From Robert Samuelson, here’s an odd column in today’s Washington Post. I’m not interested in tackling specifics because Mr. Samuelson seems to offer mostly his own guesses as to the future of spending in America. But he did amuse me with a contradiction.
To say that the shopping spree is over does not mean that every mall in America will close. It does mean that consumers will no longer serve as a reliable engine of growth. Consumption’s expansion required Americans to save less, borrow more and spend more; that cycle now seems finished. Without another source of growth (higher investment, exports?), the economy will slow.
This is an interesting thesis, perhaps. But much later, he offers this:
What can replace feverish consumer spending as a motor of economic growth? Health care, some say. Health spending will surely increase. But its expansion will simply crowd out other forms of consumer and government spending, because it will be paid for with steeper taxes or insurance premiums. Both erode purchasing power. Higher exports are a more plausible possibility; they, however, depend on how healthy the rest of the world economy remains without the crutch of exporting more to the United States.

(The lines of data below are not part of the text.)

First-principles data

| compound | symmetry | case | functional | remark | result |
|---|---|---|---|---|---|
| α-quartz SiO2 | - | Hg-on-Si substitution, total spin moment of 1 μB in the -1 charge state and 0 μB in the -2 charge state, with a metastable structure in the -1 charge state | r2SCAN | this method missed its lab check | (-/2-) defect level above the top of the valence band 3.09 eV; (-/2-) defect level below the bottom of the conduction band 3.51 eV |
| reaction SiCH3* + H* → CH4* + Si* on Si-terminated TiSi(210) (axes b < c < a) | - | - | r2SCAN+rVV10//rev-vdW-DF2 | the same calculation in rev-vdW-DF2 missed its lab check; a lower path, on which other bonds change too, may exist | E_a relative to separately adsorbed reactants 2.16 eV |
| CH2C(O)CHC(C)O* + O* → CH2C(O)CC(C)O* + OH* on Mo(321) | - | - | optB88-vdW//rev-vdW-DF2 | the same calculation in rev-vdW-DF2 missed its lab check | E_a relative to separately adsorbed reactants 1.73 eV |
| gas-phase NH2 elimination from NbO(NH2)⁻ yielding NbO⁻ | - | - | ωB97M-V//ωB97X-D3(BJ) | not checked against measurements; a ground state's spin is unsure | dissociation energy at 0 K 3.50 eV |
| a-InGaZnO (In:Ga:Zn = 5:1:3) | - | O atom (neighbours Ga at 1.85 Å (which has 4 O), Zn at 1.97 Å (4 O), In at 2.11 Å (5 O), Zn at 2.46 Å (3 O); 3.19 Å from the defect) at an O vacancy (charge 0; the missing O was bonded to 2 In and 2 Zn; nearest metals Zn at 1.7 Å, Zn at 1.8 Å, In at 2.4 Å, In at 2.7 Å and Zn at 2.7 Å) | r2SCAN | not checked against measurements; a learned potential made the glass; with the core hole its sign may differ | initial-state ΔBE(O 1s) vs. the O mean in the defect-free film 0.41 eV; initial-state ΔBE(O 1s) vs. the same atom without the defect -0.24 eV |
| the aqueous cleavage of the Si-Si bond of Si(SiH3)2(OH)-SiH3 (a cluster model of silicon) by HF2⁻ | - | 1 further explicit water, etchant at 1 mol/L, associative path | r2SCAN-D4/SMD//B3LYP-D4 | this method missed its lab check; in ωB97M-V/SMD it lies below a neighboring minimum, so is no barrier from that side; with so few waters the separated reactants lie too high, so the etchant seems too reactive | Gibbs free energy of TS3 (H transfer) relative to the separated reactants at 25 °C 53.9 kJ mol⁻¹ |
| isolated slab with 6 metal-atom layers built from bulk P21/c HfO2 in the (100) orientation | - | each face losing 1 O per 27 Å² and gaining 2 F for every O lost | r2SCAN+rVV10 | not checked against measurements | expansion (+) or contraction (−) of the 1–2 cation layer spacing relative to bulk (numbering starts at the outermost layer, both faces averaged) 1.0 %; expansion (+) or contraction (−) of the 2–3 cation layer spacing relative to bulk (numbering starts at the outermost layer, both faces averaged) 0.1 %; expansion (+) or contraction (−) of the 3–4 cation layer spacing relative to bulk (numbering starts at the outermost layer, both faces averaged) -0.2 % |
| a-Al2O3 with a surface OH coverage of 7.2 per nm² | - | reaction [C5H7O2]* + Mo(NMe2)4 → NMe2* + [C5H7O2]Mo(NMe2)3* (Mo(NMe2)4 = tetrakis(dimethylamido)molybdenum) at a full inhibitor layer of acetylacetone (enol) (bound by Hacac + OH* → C5H7O2* + H2O; 3.6 per nm²), less one molecule per cell,, 10 Pa gas pressure, 1.11 nm² cell | transition-state theory on HSE06-D3(BJ)//r2SCAN+rVV10 | not checked against measurements; a higher saddle may lie on the way; an unconfirmed saddle; one patch of a glass that a learned potential made; the slab has a lower form; with estimated vibrations | log10[k(250 °C)/s⁻¹] for the adsorbed precursor state reacting -17.9 |
| aqueous [TiCl3(H2O)3]⁺ | - | octahedral, singlet | B3LYP-D4/C-PCM with 12 explicit outer waters | - | average titanium–chlorine bond length 2.287 Å; average titanium–water bond length 2.043 Å; number of hydrogen bonds accepted from the solute by outer-shell water molecules 6; number of hydrogen bonds accepted from outer-sphere water molecules 1 |
| β-Si3N4 | - | Ge-on-Si substitution, most stable geometry for each charge state | DD-r2SCAN | not checked against measurements | relaxation volume ΔV_rel of the -2 charge state, Fermi energy at the valence band edge 6.4 Å³; charge-state -2 relaxation volume, Fermi level pinned to the conduction band edge 1.9 Å³; slope of defect formation energy vs. (001) biaxial tensile strain, charge state -2, Fermi level at VBM -253 meV/%; strain sensitivity of the defect formation energy under [100] uniaxial tensile stress, signed minimum over orientations (q = -2, Fermi level at VBM) -172 meV/%; maximum strain derivative of the defect formation energy over orientations, uniaxial tension along [100], charge state -2, Fermi level at the VBM 29 meV/% |
| breaking of the Si-N bond by H2F3⁻(aq) in SiN_x modeled as the cluster Si(NH2)2(OH)-NHSiH3 | - | with 3 extra explicit water molecules and 1 M etchant, via an associative route | PBE0-D3(BJ)/SMD//B3LYP-D4 | this method missed its lab check | relative Gibbs energy of intermediate 3 (adduct, 25 °C, separated reactants = 0) -67.0 kJ mol⁻¹; ΔG of adduct intermediate IM4 with respect to the separate reactants at 25 °C -28.3 kJ mol⁻¹; Gibbs free energy of TS5 (H transfer) relative to the separated reactants at 25 °C -26.5 kJ mol⁻¹; ΔG for forming the fifth intermediate, an adduct, from the separate reactants at 25 °C -32.3 kJ mol⁻¹; free energy of the sixth transition state (Si-N bond breaking) relative to the isolated reactants at 25 °C -20.9 kJ mol⁻¹; ΔG(separated reactants → product complex) at 25 °C -65.6 kJ mol⁻¹ |
| NaTaO3 with the perovskite structure | - | coherent (001) layer, biaxial misfit strain u_m = 0%, Pnma phase | LDA | not checked against measurements | computed band gap 2.81 eV |
| gas-phase dissociative ionization e⁻ + Sn(dmamp)2 → Sn(dmamp)⁺ + dmamp + 2 e⁻ | - | dmamp: 1-dimethylamino-2-methyl-2-propoxo | r2SCAN-D4//ωB97X-D3(BJ) | not checked against measurements | minimum energy thermochemically required for the reaction at 0 K 9.03 eV |
| amorphous InGaZnO4 (cooled at 270 K/ps) | - | In atom (bonded to 5 O; 3.07 Å from the defect) at an O vacancy holding two H (charge +2; as one H on metal and a hydroxyl; the missing O was bonded to 1 In, 1 Ga and 2 Zn; nearest metals Ga at 1.8 Å, Zn at 2.1 Å, In at 2.3 Å, Zn at 2.5 Å and Zn at 3.3 Å) | r2SCAN | such values missed their lab check, which had only other elements; a learned potential made the glass | ¹¹⁵In C_Q -135 MHz; η_Q 0.49 |
| a-InGaO (In:Ga = 1:1) | - | O atom (bonded to 1 In and 2 Ga at 1.87 to 2.24 Å), defect-free, melt-quenched sample 3 | r2SCAN with semicore states | such values missed their lab check; a learned potential made the glass | NQCC C_Q for ¹⁷O 5.58 MHz |
| gas-phase dissociative ionization e⁻ + HfMe → Hf + CH3⁺ + 2 e⁻ | - | - | ωB97M-V//ωB97X-D3(BJ) | not checked against measurements; an atom's spin-orbit lowering may be too small | minimum energy thermochemically required for the reaction at 0 K 12.71 eV |
| contact between two (001) faces of ZrSi2 in the C49 structure with 7.3 oxygen atoms per square nanometer in between | - | stacking from bottom to top, close-packed rows parallel | r2SCAN | an idealized interface; a lower structure may exist | σ_Bader(O) -11.1 e/nm² |
| reaction Al(C2H5)2(EtCp)* → Al(C2H5)2* + (EtCp)* on Al/Co-terminated CoAl(110) | - | - | rev-vdW-DF2 | this method missed its lab check | activation energy from the adsorbed reactant 0.60 eV; transition-state level on the energy profile, with the gas-phase reactant as zero -2.47 eV |
| fourth transition state in the aqueous cleavage of the Si-N bond of Si(NH2)3-N(CH3)SiH3 (a cluster model of SiCN) by water (helped by H3PO4) | - | 3 further explicit waters, etchant at 1 mol/L, associative path; at this point: Si-O forms | ωB97M-V/SMD//B3LYP-D4 | - | Si–N(leaving group) Wiberg bond index 0.80; IAO atomic charge at the Si centre 1.75 e; IAO charge q(N) of the leaving atom -1.02 e; WBI(Si–O, forming) 0.04 |
| a-InGaZnO (In:Ga:Zn = 2:1:1) | - | O atom (neighbours In at 2.05 Å (which has 5 O), In at 2.15 Å (5 O), Zn at 2.20 Å (4 O), In at 2.23 Å (6 O); 2.61 Å from the defect) at interstitial H (charge -1; as H on metal; nearest metals Zn at 1.7 Å, In at 1.9 Å, In at 2.6 Å, Zn at 2.7 Å and In at 3.0 Å) | HSE06 on r2SCAN geometries | such values missed their lab check; a learned potential made the glass; usually not the lowest form at this charge | NQCC C_Q for ¹⁷O 3.63 MHz; η_Q 0.70 |
| gaseous MoO2 | - | - | r2SCAN-D4//ωB97X-D3(BJ) | the singlet is spin-contaminated, so the true gap may be twice this | E(singlet) − E(triplet) 21.7 kJ mol⁻¹ |
| wurtzite AlN | P63mc | Pb on Al's site | DD-RSH-CAM | this method missed its lab check | most positive stable charge 1 e; lowest stable charge state -1 e |
| ZB InP | - | Fe-on-In substitution, charge state -1, 4 unpaired electrons, free-carrier scattering neglected, defect concentration 1 × 10²⁰ cm⁻³ | r2SCAN + T-matrix and Boltzmann transport | this method missed its lab check on dopants that give free carriers; the defect's scattering is probably a little low; leaves out scattering by the defect's spin or reorientation | reduction in lattice thermal conductivity at room temperature 45 %; defect-induced thermal resistivity at room temperature 13 m K/kW |
| clean silicon (001) surface with a 2×1 reconstruction | - | reaction Si2H6(g) → Si2H5* + H* (dissociative adsorption; Si2H5 goes to the Ge atom and H to the Si atom) at neighbouring atoms of two dimers in one row (bare Si and bare Ge), 2.36 nm² supercell | HSE06-D3(BJ)//r2SCAN+rVV10 | not checked against measurements; a state with two lone dangling bonds may have a lower, spin-polarized form | energy of reaction, from isolated reactants to product -2.19 eV |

How is health spending not consumer spending? Economically, is paying a doctor to fix my heart different than paying a mechanic to fix my car’s fuel pump? Both are payment for a service. The importance we apply to the two, as well as demographics in both population aging and car ownership, matters, but not in how we think about spending. In a free market, people will spend on what they value. But people will spend.
Mr. Samuelson’s point that health spending will crowd out consumer spending is strange, coming after he posited that consumer spending is declining. It’s also strange to claim as a blanket statement that higher insurance premiums erode purchasing power. Surely at least some of the risk protection purchased through premiums will be consumed through health spending. How – and how much – does it matter who pays the service provider?
Inevitably that leads to another point. Higher exports are a more plausible possibility. Fine. But to suggest that this is surprising or new requires an unwillingness to define “consumer” as one who consumes rather than an individual who consumes. Does the business creating new products not need equipment to build those products or computers to manage that production? Does the business shipping those products to foreign markets not need trucks and ships? What about packaging material to protect those products during shipment?
It’s possible, maybe even probable, that Mr. Samuelson’s prediction will prove true. It’s problematic because it views specific spenders as the objectively preferable path. It’s better to understand that the economy is large, global, and dynamic. It will change. When allowed to adapt, change will mean long-term progress, despite any short-term bumps. But when viewed as something to be wrapped around a preferred path, problems abound. It’s projecting tomorrow based on yesterday, when every first year finance student is exposed to learns the idea that past performance does not equal future performance.
Mr. Samuelson concludes that “the ebbing shopping spree may challenge the next president in ways that none of the candidates has yet contemplated.” The economy will always challenge the president in ways not yet contemplated. That’s why the president should avoid meddling.